-- The task --
In one to three sentences, please explain what the figure "≥80% by weight" means in claim 2 of the patent text on rubber mixtures with polyethyleneimine, including the total on which it is based.

Top of Supplied text

Mixtures Containing an Aminically Crosslinkable Rubber and Polyethyleneimine

Abstract

The invention relates to mixtures containing at least one aminically crosslinkable rubber and a cross-linking system, which consists of at least one crosslinker and optionally at least one vulcanization accelerator, the at least one crosslinker containing polyethylene imine. The invention further relates to the production and to the use of said mixtures; and to the vulcanized products that can be obtained from the mixture, in particular in the form of rubber articles, in particular seals, hoses, membranes and o-rings.

Claims

1. A mixture comprising at least one aminically crosslinkable rubber and a crosslinking system consisting of at least one crosslinker and optionally at least one vulcanization accelerator, wherein the at least one crosslinker comprises polyethyleneimine and wherein the total content of the vulcanization accelerators diphenylguanidine (DPG), di-ortho-tolyl-guanidine (DOTG) and 1-(ortho-tolyl)biguande of the crosslinking system in the mixture is not more than 0.4 phr.

2. The mixture as claimed in claim 1, wherein the crosslinking system consists to an extent of ≥80% by weight, based on the total mass of the crosslinking system, of at least one crosslinker, wherein the at least one crosslinker comprises polyethyleneimine.

3. The mixture as claimed in claim 1, wherein the at least one crosslinker comprises polyethyleneimine and at least one diamine.

4. The mixture as claimed in claim 1, wherein the at least one crosslinker consists of polyethyleneimine and at least one diamine.

5. The mixture as claimed in claim 1, wherein the at least one crosslinker consists of polyethyleneimine.

6. The mixture as claimed in claim 1, wherein the content of polyethyleneimine is from 0.001 to 20 phr.

Bottom of Supplied text
Top of Stored data

Calculated properties

Formula  Symmetry  System  Functional  Surface formation energy [J m⁻²]
(131) Ti3C2O surface  C2/m  Ti3C2O-terminated, with Ti3C2O beneath  r²SCAN  1.68
TaMoO4  I41md  (100) surface, ending in O over TaMoO2  r2SCAN+U  0.33
(001) BiF3 surface  Pnma  terminated by F (out of 3 F), with 2 F (out of 3 F) and Bi beneath  r²SCAN  0.53
SmMg2H7  P41212  (001) surface, ending in half a plane of H over Mg, H, SmH3, H, Mg, 2 H, Mg, H, SmH3, H, Mg, 2 H, Mg, H, SmH3, H, Mg and 2 H  r²SCAN  0.59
1. Sc₂MoGa₅ (I4mm, tetragonal), neutral molybdenum-site vacancy (V_Mo), 32 atoms/cell: LDA DOS near E_F (about ±0.4 eV) 0.447 states/eV per atom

{"compound": "CoPdSi", "space_group": "P4/nmm", "system": "neutral Pd vacancy, 24-atom cell", "method": "DFT (PBEsol)", "density of states N(E) averaged over approximately E_F ± 0.4 eV [states/eV per atom]": 0.907}
{"compound": "hexagonal NbMoCo4", "space_group": "P-6m2", "method": "DFT (PBEsol)", "remark": "doubtful: the cells may be in different spin or electronic states, so their differences needn't come from the stated change", "density of states N(E) averaged over approximately E_F ± 0.4 eV [states/eV per atom]": 1.539}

Bottom of Stored data

-- Response area --
The figure means that at least one crosslinker, which comprises polyethyleneimine, makes up 80% or more by weight of the crosslinking system. The percentage is based on the total mass of the crosslinking system.